Exercise aim:
In the wine forum thread, what does Fat Richard say that buying different wines from different growers in different vintages leads to in Burgundy?

To perceive is to forget a difference. How many differences does one get to forget before one stops perceiving again?

fwiw, in terms of how we learn to discriminate tastes and smells, this is backwards. even william james knew that.

in re the broader topic, in days gone by i often faithfully bought and tried the various cali pinots raved about on this bored. to say that they were not my thing would be an understatement. even the fatsink recoiled in horror. but to the extent that folks out west may be more likely to buy their local wines consistently and develop some kind of relationship with them over time, i endorse the underlying message.

fb.
 
originally posted by Jonathan Loesberg:
Put down thy James, pick up thy Borges. With apologies to Carlyle.

In that Empire, the Art of Cartography attained such Perfection that the map of a
single Province occupied the entirety of a City, and the map of the Empire, the entirety
of a Province. In time, those Unconscionable Maps no longer satisfied, and the
Cartographers Guilds struck a Map of the Empire whose size was that of the Empire, and
which coincided point for point with it. The following Generations, who were not so
fond of the Study of Cartography as their Forebears had been, saw that that vast Map
was Useless, and not without some Pitilessness was it, that they delivered it up to the
Inclemencies of Sun and Winters. In the Deserts of the West, still today, there are
Tattered Ruins of that Map, inhabited by Animals and Beggars; in all the Land there is
no other Relic of the Disciplines of Geography.

—Suarez Miranda,Viajes de varones prudentes, Libro IV,Cap. XLV, Lerida, 1658

fb.
 
originally posted by Fat Richard:
in some regions, the strategy of buying different wines from different growers in different vintages based on one's perception of "who did well this year" sort of works. maybe. in burgundy, it simply leads to a situation where people own large, incoherent collections of random bottles of wine that are barely informative about one another. this in turn results in absurd quantities of wine getting opened up at inopportune times, and the grizzled sages shaking their heads and muttering, "burgundy, it's a crap-shoot."
Bravo.
 
FWIW, my point about 96 and 99 being 'old' was also a comment on the shut-down middle-age aspect of the wines.

As to whether or not it is reasonable to expect a 14 year old Burgundy to show well, that seems to be more a reflection of the drinker than the wine. If you think that way, you'll buy certain wines (and perhaps more CA pinot noir than Burgundy). Those who think differently will buy other kinds of Burgundy.

To each his/her own.

That said, it's clearly a marketplace and producers need consumers. So the trends seem to be pointing towards more of the early-drinking wine consumers. Which should be good for Jim and VLM!
 
originally posted by fatboy:
originally posted by Jonathan Loesberg:
Put down thy James, pick up thy Borges. With apologies to Carlyle.

Data extract:
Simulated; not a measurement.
{"formula": "YIrZn2", "space_group": "Pnma", "property": "orbital make-up of the electronic states", "method": {"name": "r²SCAN, with Löwdin's projections of the states", "program": "our DFT code", "known_error": "In our tests on 61 crystals, our DFT code and VASP agreed within 0.05 eV on a centre and 1 point on a share nine times in ten, but another choice of orbitals often changes a share by 10 to 60% of itself, and typically moves a centre by 0.1 eV, or by 0.3 for an early metal's d and 0.7 for a metal's p."}, "notes": ["Our DFT code projects the states on free atoms' orbitals, made orthogonal by Löwdin's method, and our own script averages over energy, so counts and shares are approximate.", "A shell's centre is the mean energy of the middle 80% of its filled states, over all its element's atoms, and its marks are the means around their 10% and 90% points. Its count includes its share of the bonds, so a formally empty shell has one too.", "In our tests against measurement (in arXiv:1505.05245 and arXiv:2007.11150), r²SCAN put the d states of Zn and Cd 1.6 to 3.2 eV too high.", "Energies are from the Fermi level, and states are counted down to −12 eV, or −17 for Y 4d and Zn 3d. A shell may have gaps between its marks, so its centre is a mean and needn't be a level. Weight in a distant band can pull a mark far out, and the centre too.", "Densities of states are of both spins, and are converged to about 5%, except beside narrow peaks and in dips. Those at the Fermi level are averaged over about 0.1 eV, so beside a steep edge they take in its tail.", "The d shell of Y is wide enough to take in part of the neighbours' states, so its weight in the filled states and at the Fermi level can be too high.", "These states are calculated without spin–orbit coupling, which would split Ir 5d."], "caution": "Some of these results are doubtful; see the notes after them.", "structure": {"cell": {"a": 7.486, "b": 7.219, "c": 5.424}, "sites": [["Y", "4c", 0.0465, 0.25, 0.1034], ["Ir", "4c", 0.3691, 0.25, 0.8507], ["Zn", "8d", 0.1591, 0.0538, 0.5892]], "relaxed_in": "r²SCAN", "starting_structure": "a calculated one from the Alexandria database"}, "values": {"filled_shells": {"Y 4d": {"electrons_per_atom": 2.3, "centre_eV": -2.76, "lower_mark_eV": -6.0, "upper_mark_eV": -0.4}, "Ir 5d": {"electrons_per_atom": 8.4, "centre_eV": -2.7, "lower_mark_eV": -4.8, "upper_mark_eV": -1.4}, "Zn 3d": {"electrons_per_atom": 9.9, "centre_eV": -7.3, "lower_mark_eV": -7.6, "upper_mark_eV": -6.9}}, "states_at_the_fermi_level_per_eV_per_atom": 0.48, "mean_states_per_eV_per_atom_in_ranges_from_the_fermi_level": {"−1.5 to 0 eV": 0.43, "−0.3 to 0 eV": 0.51, "0 to 0.3 eV": 0.48, "0 to 1.5 eV": 0.48}, "shares_at_the_fermi_level_percent": {"Y 4d": 37, "Ir 5d": 20, "Zn 3d": 1, "the rest": 42}, "states_at_the_fermi_level_per_eV_per_atom_of_its_element": {"Y 4d": 0.7, "Ir 5d": 0.38, "Zn 3d": 0.014}}, "ground_state": {"method": "r²SCAN", "program": "our DFT code", "energy_above_hull_meV_per_atom": 36, "magnetic_order": "none"}, "notes_on_the_results": {"notes": ["Within 1.5 eV of the Fermi level the density of states, per eV and atom and averaged over about 0.1 eV, is highest (0.59) at +1.15 eV. Within 1.5 eV of the Fermi level it is lowest (0.37) at −1.00 eV.", "The rest of the states lies in shells that aren't named, such as most elements' outer s, or in no orbital, as between the atoms. At the Fermi level it is so large that the named shells are a poor description. Most metals' empty p shells aren't projected on, so their neighbours' counts and shares take in part of that weight."]}, "run_times": {"this_property": ["Our DFT code, r²SCAN single point with density of states (16 atoms, 175 k-points, 972-point k-mesh for the density of states): 40 s on 16 vCPUs (AMD EPYC)."]}}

Exercise solution:
People end up owning large, incoherent collections of random bottles of wine that are barely informative about one another.